The Central African Republic needs to go through a thorough process of reconciliation.
The Central African Republic (CAR) has announced a 15-day state of emergency after armed groups tried to block the capital, Bangui, in a bid to topple newly re-elected President Faustin Archange Touadera.
Rebels controlling about two-thirds of the perennially volatile nation launched an offensive a week before presidential elections on December 27, trying to blockade Bangui and carrying out several attacks on key national highways.
“The state of emergency has been proclaimed across the national territory for 15 days, starting from midnight (2300 GMT),” presidential spokesman Albert Yaloke Mokpeme said over national radio on Thursday.
He told the AFP news agency the state of emergency would also allow authorities “to make arrests without going through national prosecutors”.
Touadera was declared the winner of the polls by the constitutional court on Monday, despite a very low turnout mainly due to insecurity in a country caught up in a civil war for eight years.
On January 13, the rebels launched two simultaneous attacks on Bangui but were rebuffed by MINUSCA, the UN mission in the CAR.

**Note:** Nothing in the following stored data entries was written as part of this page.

How well do first-principles methods describe Li2V6O15 (C2/m)?

Volume: calculated: r²SCAN+U 11.32 Å³/atom | expt.: 11.55 Å³/atom (diffraction)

RTP (RbTiPO5): calculated and measured properties

Static dielectric constant
- calculated, PBEsol: 19.89
- lab: 13 (orthorhombic, single crystal, effective value)

Volume
- calculated, rev-vdW-DF2: 14.05 Å³/atom
- calculated, r²SCAN: 13.96 Å³/atom
- calculated, B3LYP: 14.31 Å³/atom
- calculated, RPBE: 15 Å³/atom
- calculated, PBE: 14.44 Å³/atom
- calculated, LAK: 14.05 Å³/atom
- calculated, r²SCANh: 13.85 Å³/atom
- calculated, HSE06: 13.97 Å³/atom
- calculated, revPBE: 14.87 Å³/atom
- calculated, PBE+D3: 14.08 Å³/atom
- calculated, vdW-DF3-opt2: 13.96 Å³/atom
- calculated, PBE0: 13.95 Å³/atom
- calculated, LDA: 13.43 Å³/atom
- calculated, PBEsol: 13.92 Å³/atom
- lab: 13.91 Å³/atom (293 K, diffraction)
- lab: 14.00 Å³/atom (diffraction)

Band gap
- calculated, r²SCAN: 3.55 eV
- calculated, AM05: 3.17 eV
- calculated, PBE0: 5.69 eV
- calculated, HSE06+D3: 4.93 eV
- calculated, BLYP: 2.98 eV
- calculated, HSE06: 4.82 eV
- calculated, rVV10: 3.02 eV
- calculated, vdW-DF-cx: 3.16 eV
- calculated, revTPSS: 3.26 eV
- calculated, PBE: 3.10 eV
- calculated, RPBE: 3.00 eV
- calculated, LDA: 3.25 eV
- calculated, PBEsol: 3.19 eV
- calculated, revPBE+D3: 3.13 eV
- lab: 3.22 eV (optical gap, along c, polarized transmission)
- lab: 3.35 eV (optical gap, along b, polarized transmission)
- lab: 3.44 eV (optical gap, along a, polarized transmission)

TaCl5 (C2/m): theory against experiment

Density
- calculated, r2SCAN+rVV10: 3.8 g/cm³
- lab: 3.68 g/cm³ (given as specific gravity)
- lab: 3.7 g/cm³

Volume
- calculated, DFT-PBE: 36.06 Å³/atom
- calculated, r2SCAN+D4: 27.16 Å³/atom
- calculated, SCAN: 27.45 Å³/atom
- calculated, PET-OMat (a learned potential that was trained on PBE), at its own relaxed structure and not DFT's: 34.53 Å³/atom
- calculated, DFT (LDA): 23.96 Å³/atom
- calculated, PBE0: 35.46 Å³/atom
- calculated, r2SCAN-L: 27.92 Å³/atom
- calculated, PET-MAD (a learned potential that was trained on r2SCAN), at its own relaxed structure and not DFT's: 28.31 Å³/atom
- calculated, BEEF-vdW: 30.32 Å³/atom
- calculated, vdW-DF2: 28.35 Å³/atom
- calculated, DFT-HSE06: 35.37 Å³/atom
- calculated, MACE-MPA-0 (a learned potential that was trained on PBE), at its own relaxed structure and not DFT's: 34.08 Å³/atom
- calculated, DFT-PBEsol: 29.64 Å³/atom
- calculated, DFT-r2SCAN: 28.7 Å³/atom
- lab: 26.38 Å³/atom (193 K, diffraction)

Formation energy
- calculated, r2SCAN0: -1.608 eV/atom
- calculated, optB86b-vdW: -1.557 eV/atom
- calculated, DFT-PBE: -1.399 eV/atom
- calculated, DFT-PBEsol: -1.411 eV/atom
- calculated, rev-vdW-DF2: -1.518 eV/atom
- calculated, SCAN: -1.57 eV/atom
- calculated, vdW-DF-cx: -1.505 eV/atom
- calculated, DFT (LDA): -1.554 eV/atom
- calculated, PBE0: -1.479 eV/atom
- calculated, PET-OMATPES (a learned potential that was trained on r2SCAN), at its own relaxed structure and not DFT's: -1.579 eV/atom
- calculated, DFT-HSE06: -1.472 eV/atom
- calculated, r2SCAN+D3: -1.638 eV/atom
- calculated, DFT-r2SCAN: -1.591 eV/atom
- calculated, rVV10: -1.554 eV/atom
- lab: -859 kJ/mol, or -1.484 eV/atom (formation enthalpy, monoclinic, 298 K)
- lab: -857 kJ/mol, or -1.48 eV/atom (formation enthalpy, 298 K)
- lab: -856 kJ/mol, or -1.479 eV/atom (formation enthalpy)
- lab: -206 kcal/mol, or -1.489 eV/atom (formation enthalpy)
Benchmark for C3H4N9O3Rb (P-1)

### Volume
| source | value | notes |
|---|---|---|
| r²SCAN+rVV10 | 11.38 Å³/atom | calculated |
| measured | 12.07 Å³/atom | 100 K, diffraction |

How well do first-principles methods describe FeB-type YNi?

Melting point: measured: 1070 °C, or 1343 K (FeB type) | calculated: PBEsol 1348 K
Volume: measured: 20.34 Å³/atom (diffraction) | calculated: HSE06 19.94 Å³/atom; LDA 18.61 Å³/atom; BLYP 20.96 Å³/atom; r2SCAN+D3 19.72 Å³/atom; PET-MAD-S 1.6 (machine-learned potential) 20.04 Å³/atom; r2SCAN 20.09 Å³/atom; PET-OMATPES (a learned potential that was trained on r2SCAN), at its own relaxed structure and not DFT's 20.09 Å³/atom; B3LYP 20.48 Å³/atom; r2SCANh 19.88 Å³/atom; PBEsol 19.34 Å³/atom; PBE0 19.91 Å³/atom; BEEF-vdW 20.46 Å³/atom; PBE 20.26 Å³/atom; HSEsol 19.27 Å³/atom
How well do first-principles methods describe C10H14MgN4O8 (P-1)?

Volume. Calculations give 9.132 Å³/atom with PET-MAD-S 1.6+D3(BJ) (machine-learned potential), 9.122 Å³/atom with r2SCAN+D3(BJ), 9.276 Å³/atom with rVV10, 9.01 Å³/atom with r2SCAN+rVV10, 9.232 Å³/atom with HSE06+D3 and 9.14 Å³/atom with SevenNet-l3i5+D3(BJ) (machine-learned potential). Experiment gives 9.69 Å³/atom (293 K, diffraction).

How well do first-principles methods describe D03 Mg3La?

Lattice constant a: calculated: DFT (PBEsol) 7.426 Å; DFT (PBE) 7.502 Å; r2SCAN meta-GGA 7.488 Å | lab: 7.48 Å (BiF3 type (D03)); 7.494 Å (BiF3 type)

Cs2PuO2Cl4 (C2/m): calculated and measured properties

Volume: calculated: r²SCAN+U 29.96 Å³/atom; SevenNet-0 (machine-learned potential) 32.01 Å³/atom; r²SCAN+rVV10 28.23 Å³/atom; DFT (PBEsol) 28.32 Å³/atom; PET-OMat-S (machine-learned potential) 32.64 Å³/atom | lab: 28.58 Å³/atom (100 K, diffraction)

Sr2CaMoO6 (P21/c): theory against experiment

Band gap
- measured: 2.7 eV (optical gap, at room temperature, from the onset of optical absorption)
- calculated, DFT-HSE06: 3.79 eV
- calculated, GW (G0W0 from r²SCAN): 4.28 eV
- calculated, DFT-PBE: 2.39 eV
- calculated, DD-r²SCANH with spin-orbit coupling: 4.64 eV
- calculated, evGW0: 4.60 eV
- calculated, an optimally tuned hybrid with spin-orbit coupling: 4.30 eV
- calculated, r²SCAN+rVV10: 2.77 eV
- calculated, DFT-r2SCAN: 2.77 eV
- calculated, r²SCANh: 3.62 eV

Volume
- measured: 13.79 Å³/atom (diffraction)
- calculated, DFT-PBE: 14.11 Å³/atom
- calculated, DFT-HSE06: 13.74 Å³/atom
- calculated, r²SCANh: 13.71 Å³/atom
- calculated, DFT-r2SCAN: 13.8 Å³/atom
- calculated, r²SCAN+rVV10: 13.65 Å³/atom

“Since that thwarted offensive, there haven’t been any other attacks, just incidents linked to the curfew,” said Lieutenant-Colonel Abdoulaziz Fall, a MINUSCA spokesman.
On Thursday, the UN envoy to CAR said the country “is at serious risk of a security and peacebuilding setback”.
A substantial increase in the number of peacekeepers would give the mission greater mobility on the ground, Mankeur Ndiaye Ndiaye said in an address to the UN Security Council.
Ndiaye also pushed for “a few months” extension to the reinforcement by 300 Rwandan soldiers seconded since December from the peace mission in South Sudan.
The reinforcement was planned for two months.